Buhari’s government had planned to remove the popular subsidy – which is expected to cost up to $9.6 billion this year – as part of fiscal and petroleum sector reforms, but ditched the plans early this year fearing they could stoke protests.
Most Nigerians see the subsidy as the only visible benefit in a country where corruption is endemic. President Buhari did not say when in 2023 the subsidy would stop.
It has become one of the major campaign issues for presidential elections in February to replace Buhari.
He told the National Assembly that removing the subsidy was one of the critical steps the government was taking to cut spending, which will rise to N20.51 trillion ($47.4 billion) next year, up 18.4% from this year.
“Petrol subsidy has been a recurring and controversial public policy issue in our country since the early eighties.

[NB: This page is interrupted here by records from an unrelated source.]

Relaxed structures: Cr23C6

In Cr23C6, one Cr atom in 23 (4-fold site) was replaced by Mg or Al. All runs used one cell of 29 atoms, in which the atoms and the lattice relaxed.

Mg substituting for Cr (4-fold site) in Cr23C6 (Fm-3m), 1 in 23, relaxed in r2SCAN:
{"group": "F-43m", "cell": {"a": 10.549}, "sites": [["C", "24f", 0, 0, 0.2728], ["Cr", "4a", 0, 0, 0], ["Cr", "4c", 0.25, 0.25, 0.25], ["Cr", "16e", 0.1031, 0.1031, 0.6031], ["Cr", "16e", 0.123, 0.123, 0.377], ["Cr", "48h", 0.0008, 0.1703, 0.8297], ["Mg", "4d", 0.25, 0.25, 0.75]]}

Mg substituting for Cr (4-fold site) in Cr23C6 (Fm-3m), 1 in 23, relaxed in PBEsol:
{"group": "F-43m", "cell": {"a": 10.501}, "sites": [["C", "24f", 0, 0, 0.2722], ["Cr", "4a", 0, 0, 0], ["Cr", "4c", 0.25, 0.25, 0.25], ["Cr", "16e", 0.103, 0.103, 0.603], ["Cr", "16e", 0.1231, 0.1231, 0.3769], ["Cr", "48h", 0.0003, 0.1698, 0.8302], ["Mg", "4d", 0.25, 0.25, 0.75]]}

Al substituting for Cr (4-fold site) in Cr23C6 (Fm-3m), 1 in 23, relaxed in r2SCAN:
{"group": "F-43m", "cell": {"a": 10.52}, "sites": [["Al", "4d", 0.25, 0.25, 0.75], ["C", "24f", 0, 0, 0.274], ["Cr", "4a", 0, 0, 0], ["Cr", "4c", 0.25, 0.25, 0.25], ["Cr", "16e", 0.107, 0.107, 0.607], ["Cr", "16e", 0.1221, 0.1221, 0.3779], ["Cr", "48h", 0.0015, 0.1702, 0.8298]]}

Al substituting for Cr (4-fold site) in Cr23C6 (Fm-3m), 1 in 23, relaxed in PBEsol:
{"group": "F-43m", "cell": {"a": 10.473}, "sites": [["Al", "4d", 0.25, 0.25, 0.75], ["C", "24f", 0, 0, 0.2732], ["Cr", "4a", 0, 0, 0], ["Cr", "4c", 0.25, 0.25, 0.25], ["Cr", "16e", 0.1069, 0.1069, 0.6069], ["Cr", "16e", 0.122, 0.122, 0.378], ["Cr", "48h", 0.001, 0.1698, 0.8302]]}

However, its current fiscal impact has clearly shown that the policy is unsustainable,” Buhari said in his last budget speech before the election.
Nigeria’s fiscal troubles have worsened due to low oil production due to crude theft, missing on a price boom.
The budget deficit would be financed through new borrowing of $8.8 trillion as well N206.2 billion from privatisation of state enterprises, the president said.
Economists warn that the Nigerian government is spending more money on debt repayments than on education and health, but the president said his government had no choice but to borrow its way out of two recessions in the past seven years.
“Despite our revenue challenges, we have consistently met our debt service commitments,” he said.
The economy is projected to grow 3.7% next year, up from 3.55% this year while annual inflation is forecast to remain in double digits, averaging 17.16%.